Film Review of The Beekeeper. Picture: ON FILE

The Beekeeper

Starring Jason Statham, Emmy Raver-Lampman and Josh Hutcherson

Rated MA15+


The Beekeeper is a good old bone-crunching action movie from director David Ayer.

After his neighbour has her life savings stolen in a phishing scam, Adam Clay (Jason Statham), a retired agent from an elite organisation known as Beekeepers, sets out to hunt down those responsible.

Statham delivers his reliable brand of gruff gravitas as Clay, and Emmy Raver-Lampman offers levity and pathos as FBI Agent Verona Parker, who has a tragic personal stake in Clay’s crusade.

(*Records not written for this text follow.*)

DFT results

removal of one fluorine atom from an isolated YOF molecule to leave YO by ωB97M-V//ωB97X-D3(BJ) (remark: not checked against measurements) -> 0 K bond dissociation energy 6.00 eV
gas-phase dissociation SiMe(OH)3 → Si(OH)3 + CH3 by CCSD(T)//ωB97X-D3(BJ) (remark: not checked against measurements) -> 0 K bond dissociation energy 4.15 eV
the gas-phase dissociation Cr(acac)3 → Cr(acac)2 + acac, acac: acetylacetonato by PBE0-D3(BJ)//ωB97X-D3(BJ) (remark: not checked against measurements) -> 0 K bond dissociation energy 3.19 eV
removal of NH2 from gaseous Sb(NH2)2 to leave Sb(NH2) by B2GP-PLYP-D3(BJ)//ωB97X-D3(BJ) (remark: not checked against measurements; a ground state's spin is unsure) -> 0 K bond dissociation energy 2.57 eV
Ir–C2H4 bond cleavage in gas-phase Ir(C2H4) by PBE0-D3(BJ)//ωB97X-D3(BJ) (remark: not checked against measurements; includes a large, rough spin-orbit shift) -> 0 K bond dissociation energy 2.04 eV
SiCl3 + SiCl3 dissociation channel of the isolated Si2Cl6 molecule by B2GP-PLYP-D3(BJ)//ωB97X-D3(BJ) (remark: not checked against measurements) -> 0 K bond dissociation energy 3.30 eV
removal of CO from gaseous Ir(SiH3)(CO)2 to leave Ir(SiH3)(CO) by ωB97M-V//ωB97X-D3(BJ) (remark: not checked against measurements) -> 0 K bond dissociation energy 1.95 eV
gas-phase dissociation ZnH(OSiMe3) → ZnH + OSiMe3 by PBE0-D3(BJ)//ωB97X-D3(BJ) (remark: not checked against measurements) -> 0 K bond dissociation energy 4.38 eV
the gas-phase dissociation Ga(CF3)2 → Ga(CF3) + CF3 by B2GP-PLYP-D3(BJ)//ωB97X-D3(BJ) (remark: not checked against measurements) -> 0 K bond dissociation energy 1.09 eV
removal of one bromine atom from an isolated WCl2Br3 molecule to leave WCl2Br2 by ωB97M-V//ωB97X-D3(BJ) (remark: not checked against measurements) -> 0 K bond dissociation energy 1.86 eV
gas-phase dissociation SiMe(NH2) → Si(NH2) + CH3 by PBE0-D3(BJ)//ωB97X-D3(BJ) (remark: not checked against measurements) -> 0 K bond dissociation energy 3.01 eV
gas-phase dissociation Sn(OH)(acac) → Sn(acac) + OH, acac: acetylacetonato by r2SCAN-D4//ωB97X-D3(BJ) (remark: not checked against measurements) -> 0 K bond dissociation energy 3.99 eV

Simulation summary

HfNi$_{4}$Si$_{4}$Ti$_{2}$Zr (Cm), uniaxially strained by +0.8% along [100] by v2-sregTM => computed band gap 0.00 eV
AlGa$_{2}$InSb$_{4}$ (Ama2) by r²SCAN => onset of strong absorption (10 per μm) 1.667 eV, reflectance at 589 nm 42.31 %, refractive index at 589 nm 4.281, extinction coefficient at 589 nm 1.338, refractive index at 193 nm 0.776, extinction coefficient at 193 nm 2.247
CoLiSiZr (P4$_{2}$/mmc) by GGA-PBEsol => volume 13.2 Å³/atom
Mg$_{2}$PbSe$_{2}$Te (P3m1) by GGA-PBEsol => shear modulus (Hill average) 30.08 GPa, Young's modulus (Hill average) 76.47 GPa, elastic constant C11 89.44 GPa, elastic constant C12 35.45 GPa, elastic constant C13 39.26 GPa
Ca4MgSe5 (R-3m) by MACE-MPA-0 (machine-learned potential) (remark: without LO-TO splitting) => top optical phonon 278 cm-1
PtS$_{6}$VZr (P3m1), fixed HfZrPtS$_{6}$ cell by rev-vdW-DF2 => density of states within about 0.2 eV of the Fermi level 0.375 states/eV per atom, spin polarisation near the Fermi level 77.27 %, largest spin moment on one atom 1.247 μB
CoNi$_{4}$Sc (F$\bar{4}$3m) by SevenNet-l3i5 (machine-learned potential) (remark: without LO-TO splitting) => top optical phonon 385 cm-1
LaScOSe2 (P4/nmm) by MACE-MPA-0 (machine-learned potential) => elastic constant C44 25.20 GPa, Poisson's ratio (Hill average) 0.297, longitudinal speed of sound in a polycrystal 4.724 km/s, transverse speed of sound in a polycrystal 2.539 km/s, elastic Debye temperature 300.0 K
Cu$_{5}$Sn (R32) by mTASK => density of states within about 0.2 eV of the Fermi level 0.251 states/eV per atom
Cu2HgSnS3Te (Cm) by GGA-PBEsol (remark: doubtful: the average over energy may be far from the value at the Fermi level itself, and can even change the other way) => density of states within about 0.2 eV of the Fermi level 0.069 states/eV per atom
Ba$_{2}$BiO$_{9}$Pb$_{2}$Sc (Cmmm) by r²SCAN => lattice constant a 5.935 Å, lattice constant b 17.91 Å, lattice constant c 4.238 Å, density 8.015 g/cm³, mean distance to the nearest neighbour 2.220 Å
Al$_{6}$CoCu$_{3}$Ni$_{2}$ (Pm), +1.5% biaxial strain parallel to (001) by r²SCAN (remark: doubtful) => volume 12.4 Å³/atom
CsRbZnFeH6 (P3m1) by PET-OMat-S (machine-learned potential) => bulk modulus 25 GPa
CoFe$_{3}$Ni$_{4}$Pt$_{4}$ (Pmm2) by GGA-PBEsol => density of states within about 0.4 eV of the Fermi level 0.913 states/eV per atom, spin polarisation near the Fermi level -51.06 %, largest spin moment on one atom 2.973 μB
4H-gallium selenide, shear strain of +3.6% between the [11$\bar{2}$0] and [0001] directions by r2SCAN+D3(BJ) => hole mass (harmonic mean over directions) 0.308 m_e, energy relative to the unstrained cell 0.935 meV/atom, shear stress 0.335 GPa; vs lab value: GaSe (P63mc): hole mass = 1.17 m_e (film, 3 layers, in the basal plane, room-temperature ARPES)
Rh$_{4}$SbZn$_{3}$ (I4/mmm) by PET-MAD-S 1.6 (machine-learned potential) => lowest optical phonon at the zone centre (negative if imaginary) 110.3 cm⁻¹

The film has strong forward momentum and often beautiful cinematography.

The action sequences are brutal, well-shot and creatively-staged, and The Beekeeper has a stylised tone reminiscent of John Wick, with its near-mythical deadly protagonist, an underground order of enforcers, absurd foes and the sense that the antagonists know they’re screwed once Clay comes after them. The action doesn’t carry much tension, as Clay demolishes his opponents with little effort, but there is a cathartic appeal in burly power fantasies like these, especially since Clay’s primary target, slimy scammer kingpin Derek Danforth (Josh Hutcherson), feels like a thinly-veiled allegory for real crypto fraudster Sam Bankman-Fried.

The Beekeeper’s one big flaw is its hokey screenplay. Some moments are intentionally funny, but the film is full of clunky lines and forced wit or depth, and writer Kurt Wimmer even fumbles his own hive metaphor. The film also has British actors Jeremy Irons and Jemma Redgrave perplexingly playing American characters, their solid performances marred by unconvincing accents.

A thoroughly entertaining, larger-than-life action movie that needs a better screenplay, The Beekeeper is playing in most Victorian cinemas.